*Exercise directions*.
Verbatim, and with nothing else, reproduce the data below from its first line through the line containing "- CoIr4Ga3 (space".

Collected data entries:
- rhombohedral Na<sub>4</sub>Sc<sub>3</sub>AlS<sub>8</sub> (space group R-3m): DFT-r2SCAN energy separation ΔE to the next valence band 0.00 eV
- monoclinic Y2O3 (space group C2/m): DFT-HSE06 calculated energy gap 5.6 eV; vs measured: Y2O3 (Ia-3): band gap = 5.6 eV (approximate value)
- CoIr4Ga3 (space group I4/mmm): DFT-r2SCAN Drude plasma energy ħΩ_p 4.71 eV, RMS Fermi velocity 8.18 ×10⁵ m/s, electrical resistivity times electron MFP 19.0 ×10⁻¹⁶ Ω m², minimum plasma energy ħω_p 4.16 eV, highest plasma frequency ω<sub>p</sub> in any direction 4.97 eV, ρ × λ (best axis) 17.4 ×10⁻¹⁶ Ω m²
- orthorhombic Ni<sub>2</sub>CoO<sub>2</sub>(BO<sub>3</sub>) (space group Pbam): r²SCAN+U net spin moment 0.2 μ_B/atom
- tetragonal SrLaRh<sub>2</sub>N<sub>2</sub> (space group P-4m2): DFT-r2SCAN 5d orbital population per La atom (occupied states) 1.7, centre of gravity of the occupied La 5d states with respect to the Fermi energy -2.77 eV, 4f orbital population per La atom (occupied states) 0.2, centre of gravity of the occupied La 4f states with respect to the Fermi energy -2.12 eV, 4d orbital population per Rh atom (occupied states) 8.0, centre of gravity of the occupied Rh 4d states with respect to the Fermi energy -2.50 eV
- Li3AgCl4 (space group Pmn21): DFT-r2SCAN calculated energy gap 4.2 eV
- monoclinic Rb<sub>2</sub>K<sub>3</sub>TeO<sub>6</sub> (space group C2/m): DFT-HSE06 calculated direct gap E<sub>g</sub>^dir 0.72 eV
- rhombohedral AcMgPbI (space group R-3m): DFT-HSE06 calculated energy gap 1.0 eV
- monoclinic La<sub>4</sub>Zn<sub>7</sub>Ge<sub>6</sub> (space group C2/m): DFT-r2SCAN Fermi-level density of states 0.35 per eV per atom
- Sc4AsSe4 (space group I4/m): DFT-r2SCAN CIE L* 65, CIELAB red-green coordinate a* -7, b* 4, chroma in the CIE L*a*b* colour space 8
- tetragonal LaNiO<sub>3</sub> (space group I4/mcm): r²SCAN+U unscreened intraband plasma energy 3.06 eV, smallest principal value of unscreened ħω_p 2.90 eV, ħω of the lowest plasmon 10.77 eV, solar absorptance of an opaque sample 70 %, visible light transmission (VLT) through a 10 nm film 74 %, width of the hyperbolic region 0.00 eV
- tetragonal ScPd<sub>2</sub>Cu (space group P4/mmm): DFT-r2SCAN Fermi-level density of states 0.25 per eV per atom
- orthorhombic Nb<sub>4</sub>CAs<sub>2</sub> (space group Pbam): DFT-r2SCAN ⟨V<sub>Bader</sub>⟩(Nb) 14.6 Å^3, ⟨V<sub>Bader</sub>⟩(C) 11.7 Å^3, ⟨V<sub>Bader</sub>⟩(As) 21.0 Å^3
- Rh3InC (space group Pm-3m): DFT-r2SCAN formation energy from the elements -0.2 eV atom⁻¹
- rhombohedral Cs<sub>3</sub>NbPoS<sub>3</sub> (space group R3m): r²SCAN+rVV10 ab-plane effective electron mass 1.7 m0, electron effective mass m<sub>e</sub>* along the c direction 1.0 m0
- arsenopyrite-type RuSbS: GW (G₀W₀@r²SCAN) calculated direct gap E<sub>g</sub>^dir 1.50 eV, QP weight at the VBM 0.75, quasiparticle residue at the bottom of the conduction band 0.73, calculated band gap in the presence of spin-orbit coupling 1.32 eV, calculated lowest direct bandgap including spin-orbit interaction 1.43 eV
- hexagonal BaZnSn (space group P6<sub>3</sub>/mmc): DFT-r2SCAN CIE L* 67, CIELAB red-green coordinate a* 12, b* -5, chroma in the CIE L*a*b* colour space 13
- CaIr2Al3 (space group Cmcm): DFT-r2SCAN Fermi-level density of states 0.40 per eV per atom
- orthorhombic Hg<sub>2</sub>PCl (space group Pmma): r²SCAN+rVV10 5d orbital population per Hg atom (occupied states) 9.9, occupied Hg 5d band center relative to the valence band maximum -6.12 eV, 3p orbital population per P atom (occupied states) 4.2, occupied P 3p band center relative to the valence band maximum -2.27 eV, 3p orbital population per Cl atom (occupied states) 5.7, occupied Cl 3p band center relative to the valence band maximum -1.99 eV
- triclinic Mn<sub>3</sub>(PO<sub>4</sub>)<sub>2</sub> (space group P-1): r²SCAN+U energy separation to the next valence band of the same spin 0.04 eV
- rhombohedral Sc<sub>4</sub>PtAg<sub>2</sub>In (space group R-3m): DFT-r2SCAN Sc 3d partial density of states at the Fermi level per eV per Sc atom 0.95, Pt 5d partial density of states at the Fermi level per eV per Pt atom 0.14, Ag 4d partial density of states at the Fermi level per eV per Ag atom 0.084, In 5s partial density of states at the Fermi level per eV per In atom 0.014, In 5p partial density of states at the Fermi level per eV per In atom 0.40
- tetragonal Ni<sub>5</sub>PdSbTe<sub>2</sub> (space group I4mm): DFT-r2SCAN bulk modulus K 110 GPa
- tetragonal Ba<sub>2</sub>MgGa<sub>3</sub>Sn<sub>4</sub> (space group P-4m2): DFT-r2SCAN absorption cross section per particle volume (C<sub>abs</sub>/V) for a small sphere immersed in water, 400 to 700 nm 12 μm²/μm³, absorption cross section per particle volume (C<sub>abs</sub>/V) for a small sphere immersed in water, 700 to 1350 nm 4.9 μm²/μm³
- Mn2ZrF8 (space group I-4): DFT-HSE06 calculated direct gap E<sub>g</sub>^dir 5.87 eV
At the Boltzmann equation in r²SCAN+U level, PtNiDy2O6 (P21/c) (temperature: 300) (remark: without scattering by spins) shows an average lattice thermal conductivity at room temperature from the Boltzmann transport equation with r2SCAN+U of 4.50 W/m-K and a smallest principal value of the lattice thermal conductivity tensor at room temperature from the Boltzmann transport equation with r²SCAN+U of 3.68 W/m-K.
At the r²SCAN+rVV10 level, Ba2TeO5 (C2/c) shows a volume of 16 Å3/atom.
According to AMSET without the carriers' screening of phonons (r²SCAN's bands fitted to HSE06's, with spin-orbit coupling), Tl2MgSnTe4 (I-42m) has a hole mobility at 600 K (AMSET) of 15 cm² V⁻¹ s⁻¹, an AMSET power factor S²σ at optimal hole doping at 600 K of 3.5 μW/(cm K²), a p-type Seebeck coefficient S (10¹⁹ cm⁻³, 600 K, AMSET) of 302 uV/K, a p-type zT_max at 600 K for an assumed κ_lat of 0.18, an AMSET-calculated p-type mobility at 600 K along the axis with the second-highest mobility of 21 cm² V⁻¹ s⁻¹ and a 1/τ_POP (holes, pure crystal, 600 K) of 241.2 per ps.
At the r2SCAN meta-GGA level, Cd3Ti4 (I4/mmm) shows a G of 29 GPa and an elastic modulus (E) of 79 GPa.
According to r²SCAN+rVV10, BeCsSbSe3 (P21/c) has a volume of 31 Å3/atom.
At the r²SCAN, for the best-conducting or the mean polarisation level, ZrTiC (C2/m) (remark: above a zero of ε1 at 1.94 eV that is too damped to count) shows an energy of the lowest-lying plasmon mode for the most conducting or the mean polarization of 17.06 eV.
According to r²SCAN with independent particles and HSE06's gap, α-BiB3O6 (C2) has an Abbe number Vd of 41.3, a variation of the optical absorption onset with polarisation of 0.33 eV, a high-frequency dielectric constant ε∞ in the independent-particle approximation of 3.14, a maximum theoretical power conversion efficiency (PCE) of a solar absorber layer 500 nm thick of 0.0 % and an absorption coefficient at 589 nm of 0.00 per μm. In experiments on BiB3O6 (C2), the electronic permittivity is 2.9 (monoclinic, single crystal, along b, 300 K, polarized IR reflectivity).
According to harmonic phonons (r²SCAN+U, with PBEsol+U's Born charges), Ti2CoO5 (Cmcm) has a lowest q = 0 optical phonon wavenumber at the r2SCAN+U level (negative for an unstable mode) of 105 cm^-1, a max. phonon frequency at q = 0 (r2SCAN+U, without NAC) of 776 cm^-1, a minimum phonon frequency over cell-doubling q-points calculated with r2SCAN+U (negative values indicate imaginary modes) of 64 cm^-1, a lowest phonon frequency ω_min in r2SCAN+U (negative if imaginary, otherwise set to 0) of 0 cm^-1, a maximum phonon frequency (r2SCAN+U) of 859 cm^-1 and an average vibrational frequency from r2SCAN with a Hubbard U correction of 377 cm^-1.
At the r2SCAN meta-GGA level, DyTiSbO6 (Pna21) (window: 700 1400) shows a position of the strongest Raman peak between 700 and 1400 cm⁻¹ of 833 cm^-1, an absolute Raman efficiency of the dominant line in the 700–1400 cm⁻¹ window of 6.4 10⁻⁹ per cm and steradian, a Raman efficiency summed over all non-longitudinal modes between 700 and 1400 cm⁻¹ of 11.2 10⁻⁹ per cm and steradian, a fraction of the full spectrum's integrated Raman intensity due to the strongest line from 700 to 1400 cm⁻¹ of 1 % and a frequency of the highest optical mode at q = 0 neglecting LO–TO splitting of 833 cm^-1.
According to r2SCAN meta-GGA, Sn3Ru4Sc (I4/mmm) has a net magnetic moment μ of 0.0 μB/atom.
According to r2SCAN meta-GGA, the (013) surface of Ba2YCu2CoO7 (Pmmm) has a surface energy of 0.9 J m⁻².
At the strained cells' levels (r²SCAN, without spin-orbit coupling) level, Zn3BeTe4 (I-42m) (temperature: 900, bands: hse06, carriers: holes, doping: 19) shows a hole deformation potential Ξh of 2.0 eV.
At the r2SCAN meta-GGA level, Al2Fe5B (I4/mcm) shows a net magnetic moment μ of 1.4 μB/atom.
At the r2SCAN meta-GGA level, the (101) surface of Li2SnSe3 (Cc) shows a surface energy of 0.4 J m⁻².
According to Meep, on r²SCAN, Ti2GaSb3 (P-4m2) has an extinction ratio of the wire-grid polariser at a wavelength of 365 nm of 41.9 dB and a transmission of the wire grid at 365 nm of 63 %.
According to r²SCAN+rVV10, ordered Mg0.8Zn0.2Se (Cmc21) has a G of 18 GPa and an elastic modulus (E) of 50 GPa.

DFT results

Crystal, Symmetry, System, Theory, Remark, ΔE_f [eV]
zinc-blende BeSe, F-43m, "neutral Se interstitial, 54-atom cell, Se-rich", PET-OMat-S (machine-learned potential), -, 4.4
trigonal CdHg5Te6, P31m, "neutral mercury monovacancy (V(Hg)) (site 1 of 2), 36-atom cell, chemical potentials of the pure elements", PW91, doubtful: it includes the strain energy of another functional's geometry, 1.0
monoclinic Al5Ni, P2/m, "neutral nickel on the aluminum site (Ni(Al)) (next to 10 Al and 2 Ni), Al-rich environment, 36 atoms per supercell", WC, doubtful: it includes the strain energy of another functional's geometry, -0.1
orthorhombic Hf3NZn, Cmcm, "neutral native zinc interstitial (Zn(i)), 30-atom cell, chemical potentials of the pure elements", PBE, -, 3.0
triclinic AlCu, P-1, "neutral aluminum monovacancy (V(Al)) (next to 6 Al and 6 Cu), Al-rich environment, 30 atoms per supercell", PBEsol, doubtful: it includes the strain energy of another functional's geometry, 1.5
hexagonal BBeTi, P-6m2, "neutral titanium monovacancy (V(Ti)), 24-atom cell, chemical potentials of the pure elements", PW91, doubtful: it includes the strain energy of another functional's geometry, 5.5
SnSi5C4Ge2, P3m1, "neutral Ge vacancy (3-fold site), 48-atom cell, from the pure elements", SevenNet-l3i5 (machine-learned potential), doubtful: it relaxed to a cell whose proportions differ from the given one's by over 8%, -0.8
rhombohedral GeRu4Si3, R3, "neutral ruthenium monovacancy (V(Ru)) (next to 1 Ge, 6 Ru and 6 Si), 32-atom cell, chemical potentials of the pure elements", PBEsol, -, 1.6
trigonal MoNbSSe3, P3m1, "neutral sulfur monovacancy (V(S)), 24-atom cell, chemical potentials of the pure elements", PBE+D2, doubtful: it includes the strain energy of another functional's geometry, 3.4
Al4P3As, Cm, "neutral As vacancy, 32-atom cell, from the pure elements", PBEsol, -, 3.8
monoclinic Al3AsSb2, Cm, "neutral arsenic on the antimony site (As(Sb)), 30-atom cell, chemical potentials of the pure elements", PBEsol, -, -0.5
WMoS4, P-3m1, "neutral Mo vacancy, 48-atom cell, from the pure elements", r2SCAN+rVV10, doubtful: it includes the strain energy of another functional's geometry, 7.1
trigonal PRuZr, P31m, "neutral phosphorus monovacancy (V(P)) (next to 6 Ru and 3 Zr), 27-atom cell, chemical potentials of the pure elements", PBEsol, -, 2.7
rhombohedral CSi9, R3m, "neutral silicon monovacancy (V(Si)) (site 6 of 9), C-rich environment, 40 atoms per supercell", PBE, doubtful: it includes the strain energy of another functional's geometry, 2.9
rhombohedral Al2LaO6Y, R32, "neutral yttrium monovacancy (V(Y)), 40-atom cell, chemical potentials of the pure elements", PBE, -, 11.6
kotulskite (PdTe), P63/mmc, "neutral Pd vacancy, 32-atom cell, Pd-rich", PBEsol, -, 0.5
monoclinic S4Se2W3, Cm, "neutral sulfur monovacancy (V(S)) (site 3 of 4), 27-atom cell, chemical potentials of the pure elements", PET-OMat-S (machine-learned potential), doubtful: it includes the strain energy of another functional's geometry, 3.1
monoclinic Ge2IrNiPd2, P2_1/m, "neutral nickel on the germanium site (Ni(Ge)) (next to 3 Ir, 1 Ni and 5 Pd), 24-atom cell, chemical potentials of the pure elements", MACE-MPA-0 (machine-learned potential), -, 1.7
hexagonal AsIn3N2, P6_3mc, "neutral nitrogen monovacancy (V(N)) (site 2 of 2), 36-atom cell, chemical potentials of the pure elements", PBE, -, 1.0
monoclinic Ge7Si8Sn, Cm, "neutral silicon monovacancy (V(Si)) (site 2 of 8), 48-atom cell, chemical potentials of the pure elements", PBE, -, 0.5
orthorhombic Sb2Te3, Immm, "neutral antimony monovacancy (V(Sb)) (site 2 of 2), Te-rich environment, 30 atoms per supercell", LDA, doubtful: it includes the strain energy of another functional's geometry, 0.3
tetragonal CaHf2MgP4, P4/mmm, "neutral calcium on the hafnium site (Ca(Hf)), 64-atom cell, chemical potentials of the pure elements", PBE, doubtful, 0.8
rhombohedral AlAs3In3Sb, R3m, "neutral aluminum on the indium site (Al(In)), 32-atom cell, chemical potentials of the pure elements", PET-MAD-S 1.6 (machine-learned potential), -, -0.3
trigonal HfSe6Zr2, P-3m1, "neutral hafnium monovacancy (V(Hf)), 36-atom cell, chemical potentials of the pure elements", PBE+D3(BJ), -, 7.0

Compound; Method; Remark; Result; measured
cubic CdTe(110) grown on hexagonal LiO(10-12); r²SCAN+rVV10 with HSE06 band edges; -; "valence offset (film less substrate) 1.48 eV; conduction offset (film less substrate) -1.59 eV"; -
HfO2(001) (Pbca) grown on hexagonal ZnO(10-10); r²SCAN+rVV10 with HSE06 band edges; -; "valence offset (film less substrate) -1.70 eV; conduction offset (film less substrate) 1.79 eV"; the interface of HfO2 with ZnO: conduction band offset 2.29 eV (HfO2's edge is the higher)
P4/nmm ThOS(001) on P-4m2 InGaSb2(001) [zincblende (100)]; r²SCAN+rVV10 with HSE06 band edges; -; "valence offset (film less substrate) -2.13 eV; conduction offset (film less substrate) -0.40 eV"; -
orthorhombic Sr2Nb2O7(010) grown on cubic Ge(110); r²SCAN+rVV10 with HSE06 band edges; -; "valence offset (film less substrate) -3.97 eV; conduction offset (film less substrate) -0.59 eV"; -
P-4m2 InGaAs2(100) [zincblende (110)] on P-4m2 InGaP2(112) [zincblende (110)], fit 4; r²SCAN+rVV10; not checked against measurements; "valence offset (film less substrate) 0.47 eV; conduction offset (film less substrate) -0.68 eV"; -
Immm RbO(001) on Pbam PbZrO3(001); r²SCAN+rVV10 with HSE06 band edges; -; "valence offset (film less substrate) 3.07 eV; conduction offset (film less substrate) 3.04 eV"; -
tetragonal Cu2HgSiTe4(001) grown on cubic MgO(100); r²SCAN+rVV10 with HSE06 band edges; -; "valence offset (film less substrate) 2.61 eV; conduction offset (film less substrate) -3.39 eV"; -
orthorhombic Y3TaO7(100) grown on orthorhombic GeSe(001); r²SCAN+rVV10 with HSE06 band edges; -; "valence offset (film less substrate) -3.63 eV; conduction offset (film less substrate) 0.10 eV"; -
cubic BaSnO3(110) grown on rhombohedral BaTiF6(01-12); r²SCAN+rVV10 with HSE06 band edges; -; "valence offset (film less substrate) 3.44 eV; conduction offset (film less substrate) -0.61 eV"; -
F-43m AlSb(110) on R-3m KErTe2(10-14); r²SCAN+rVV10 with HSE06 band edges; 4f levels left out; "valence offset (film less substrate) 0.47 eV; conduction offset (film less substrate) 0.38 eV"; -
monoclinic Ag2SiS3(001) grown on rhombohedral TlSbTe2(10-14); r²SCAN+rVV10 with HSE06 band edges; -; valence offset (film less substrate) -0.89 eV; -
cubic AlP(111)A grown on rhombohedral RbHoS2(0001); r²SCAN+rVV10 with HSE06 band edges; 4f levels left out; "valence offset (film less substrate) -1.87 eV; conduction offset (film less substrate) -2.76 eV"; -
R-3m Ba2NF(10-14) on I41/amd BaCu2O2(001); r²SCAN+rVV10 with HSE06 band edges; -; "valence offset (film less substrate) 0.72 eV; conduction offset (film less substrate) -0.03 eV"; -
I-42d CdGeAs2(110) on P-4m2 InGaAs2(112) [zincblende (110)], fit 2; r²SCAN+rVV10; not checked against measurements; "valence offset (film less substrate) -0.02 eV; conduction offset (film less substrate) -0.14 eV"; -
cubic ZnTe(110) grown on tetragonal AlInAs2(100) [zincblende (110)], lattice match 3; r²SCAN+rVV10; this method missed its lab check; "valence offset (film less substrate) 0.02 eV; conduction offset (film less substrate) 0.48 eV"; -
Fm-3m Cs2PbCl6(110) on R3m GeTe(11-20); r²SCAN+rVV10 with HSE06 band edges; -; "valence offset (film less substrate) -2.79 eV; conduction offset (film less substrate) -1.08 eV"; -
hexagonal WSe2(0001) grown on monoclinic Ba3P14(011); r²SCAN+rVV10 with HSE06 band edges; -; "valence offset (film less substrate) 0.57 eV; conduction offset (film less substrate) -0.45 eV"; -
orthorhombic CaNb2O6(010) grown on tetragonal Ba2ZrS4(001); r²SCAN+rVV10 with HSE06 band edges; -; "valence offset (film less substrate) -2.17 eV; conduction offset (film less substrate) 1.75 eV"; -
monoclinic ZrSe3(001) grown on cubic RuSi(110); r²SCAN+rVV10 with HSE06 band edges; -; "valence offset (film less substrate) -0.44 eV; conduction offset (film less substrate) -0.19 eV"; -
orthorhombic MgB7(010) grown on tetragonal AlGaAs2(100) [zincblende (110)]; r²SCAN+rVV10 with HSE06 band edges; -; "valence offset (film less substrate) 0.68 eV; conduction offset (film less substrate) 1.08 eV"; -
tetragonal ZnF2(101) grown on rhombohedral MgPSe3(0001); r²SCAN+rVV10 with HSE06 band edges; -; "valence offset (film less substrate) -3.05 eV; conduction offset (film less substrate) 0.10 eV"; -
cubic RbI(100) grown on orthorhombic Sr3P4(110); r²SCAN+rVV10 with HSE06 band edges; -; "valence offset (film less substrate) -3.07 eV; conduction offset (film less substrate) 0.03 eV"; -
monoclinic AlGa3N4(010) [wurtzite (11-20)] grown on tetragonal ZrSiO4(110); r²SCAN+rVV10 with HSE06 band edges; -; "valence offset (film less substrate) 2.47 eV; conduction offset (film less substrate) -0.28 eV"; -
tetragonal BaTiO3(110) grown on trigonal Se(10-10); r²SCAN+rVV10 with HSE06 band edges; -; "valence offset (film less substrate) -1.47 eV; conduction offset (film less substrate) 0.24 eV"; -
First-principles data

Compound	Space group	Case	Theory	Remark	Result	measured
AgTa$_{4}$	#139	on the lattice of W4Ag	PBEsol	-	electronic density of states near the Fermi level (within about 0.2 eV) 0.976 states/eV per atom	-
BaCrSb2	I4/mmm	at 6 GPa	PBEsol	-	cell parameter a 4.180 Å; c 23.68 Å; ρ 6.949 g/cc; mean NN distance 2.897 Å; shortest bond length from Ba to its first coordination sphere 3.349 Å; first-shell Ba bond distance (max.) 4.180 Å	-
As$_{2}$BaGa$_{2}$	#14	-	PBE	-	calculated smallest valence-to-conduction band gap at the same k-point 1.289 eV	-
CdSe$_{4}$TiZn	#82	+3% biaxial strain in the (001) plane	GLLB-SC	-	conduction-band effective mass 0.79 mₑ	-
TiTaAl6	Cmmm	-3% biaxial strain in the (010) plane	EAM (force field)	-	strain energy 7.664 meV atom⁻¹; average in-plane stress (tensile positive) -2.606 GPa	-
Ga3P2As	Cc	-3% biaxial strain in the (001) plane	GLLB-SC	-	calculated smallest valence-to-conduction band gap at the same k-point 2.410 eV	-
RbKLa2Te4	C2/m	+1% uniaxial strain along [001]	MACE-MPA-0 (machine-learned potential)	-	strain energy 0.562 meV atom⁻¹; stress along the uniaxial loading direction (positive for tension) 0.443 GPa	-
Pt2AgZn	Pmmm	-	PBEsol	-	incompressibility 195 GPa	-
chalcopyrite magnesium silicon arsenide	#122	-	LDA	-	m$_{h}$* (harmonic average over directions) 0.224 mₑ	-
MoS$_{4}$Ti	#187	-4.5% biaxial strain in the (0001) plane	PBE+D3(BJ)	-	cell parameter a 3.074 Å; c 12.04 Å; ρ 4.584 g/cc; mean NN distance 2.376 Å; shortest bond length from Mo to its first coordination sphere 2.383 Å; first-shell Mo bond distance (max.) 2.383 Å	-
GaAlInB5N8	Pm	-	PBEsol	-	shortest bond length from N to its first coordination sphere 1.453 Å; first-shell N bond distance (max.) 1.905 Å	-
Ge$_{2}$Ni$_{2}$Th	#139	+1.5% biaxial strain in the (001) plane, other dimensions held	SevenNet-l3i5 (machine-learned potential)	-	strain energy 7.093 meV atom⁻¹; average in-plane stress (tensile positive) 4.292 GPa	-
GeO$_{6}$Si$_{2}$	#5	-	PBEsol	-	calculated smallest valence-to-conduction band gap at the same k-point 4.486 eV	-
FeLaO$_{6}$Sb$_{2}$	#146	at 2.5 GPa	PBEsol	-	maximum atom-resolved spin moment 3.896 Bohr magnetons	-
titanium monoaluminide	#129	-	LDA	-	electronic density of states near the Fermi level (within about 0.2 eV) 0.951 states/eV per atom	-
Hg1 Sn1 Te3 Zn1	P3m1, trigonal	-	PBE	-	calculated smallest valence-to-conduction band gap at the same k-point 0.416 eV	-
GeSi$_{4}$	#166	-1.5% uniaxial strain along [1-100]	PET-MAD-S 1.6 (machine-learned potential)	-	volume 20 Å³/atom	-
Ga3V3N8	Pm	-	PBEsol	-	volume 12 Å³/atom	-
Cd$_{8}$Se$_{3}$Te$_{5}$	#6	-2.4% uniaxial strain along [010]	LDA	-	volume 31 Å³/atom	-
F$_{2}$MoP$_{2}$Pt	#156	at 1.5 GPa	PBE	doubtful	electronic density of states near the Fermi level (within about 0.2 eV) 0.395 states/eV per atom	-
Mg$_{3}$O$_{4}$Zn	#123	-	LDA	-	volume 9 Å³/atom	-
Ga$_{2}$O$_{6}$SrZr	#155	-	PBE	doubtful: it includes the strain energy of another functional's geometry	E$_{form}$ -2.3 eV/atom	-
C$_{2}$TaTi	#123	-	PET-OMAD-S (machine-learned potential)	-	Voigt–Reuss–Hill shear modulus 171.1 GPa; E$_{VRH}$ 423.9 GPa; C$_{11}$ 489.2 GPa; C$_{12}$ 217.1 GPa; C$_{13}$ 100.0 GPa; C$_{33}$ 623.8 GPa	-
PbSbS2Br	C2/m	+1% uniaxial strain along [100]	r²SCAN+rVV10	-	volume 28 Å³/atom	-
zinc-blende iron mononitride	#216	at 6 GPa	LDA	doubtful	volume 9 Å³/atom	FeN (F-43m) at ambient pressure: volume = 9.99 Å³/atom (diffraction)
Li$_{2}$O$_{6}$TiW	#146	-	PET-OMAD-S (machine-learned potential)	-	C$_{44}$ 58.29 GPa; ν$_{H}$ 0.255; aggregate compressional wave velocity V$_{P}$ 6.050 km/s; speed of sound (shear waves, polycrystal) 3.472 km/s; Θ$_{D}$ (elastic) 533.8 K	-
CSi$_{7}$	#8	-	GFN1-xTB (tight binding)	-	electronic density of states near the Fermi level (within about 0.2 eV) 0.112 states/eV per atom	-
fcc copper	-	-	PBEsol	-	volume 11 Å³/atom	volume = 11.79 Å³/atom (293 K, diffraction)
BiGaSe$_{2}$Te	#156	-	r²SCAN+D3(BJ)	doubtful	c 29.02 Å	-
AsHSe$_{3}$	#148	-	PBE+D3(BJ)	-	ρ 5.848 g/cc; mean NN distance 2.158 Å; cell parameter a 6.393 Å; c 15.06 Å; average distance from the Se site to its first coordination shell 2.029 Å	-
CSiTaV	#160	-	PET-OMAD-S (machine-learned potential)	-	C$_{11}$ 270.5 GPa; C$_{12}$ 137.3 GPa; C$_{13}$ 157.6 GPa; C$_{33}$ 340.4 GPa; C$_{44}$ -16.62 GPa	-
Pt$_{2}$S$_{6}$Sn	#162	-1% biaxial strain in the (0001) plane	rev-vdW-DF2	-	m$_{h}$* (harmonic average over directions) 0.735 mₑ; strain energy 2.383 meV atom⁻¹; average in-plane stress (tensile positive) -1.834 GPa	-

*Exercise result*.
- rhombohedral Na<sub>4</sub>Sc<sub>3</sub>AlS<sub>8</sub> (space group R-3m): DFT-r2SCAN energy separation ΔE to the next valence band 0.00 eV
- monoclinic Y2O3 (space group C2/m): DFT-HSE06 calculated energy gap 5.6 eV; vs measured: Y2O3 (Ia-3): band gap = 5.6 eV (approximate value)
- CoIr4Ga3 (space group I4/mmm): DFT-r2SCAN Drude plasma energy ħΩ_p 4.71 eV, RMS Fermi velocity 8.18 ×10⁵ m/s, electrical resistivity times electron MFP 19.0 ×10⁻¹⁶ Ω m², minimum plasma energy ħω_p 4.16 eV, highest plasma frequency ω<sub>p</sub> in any direction 4.97 eV, ρ × λ (best axis) 17.4 ×10⁻¹⁶ Ω m²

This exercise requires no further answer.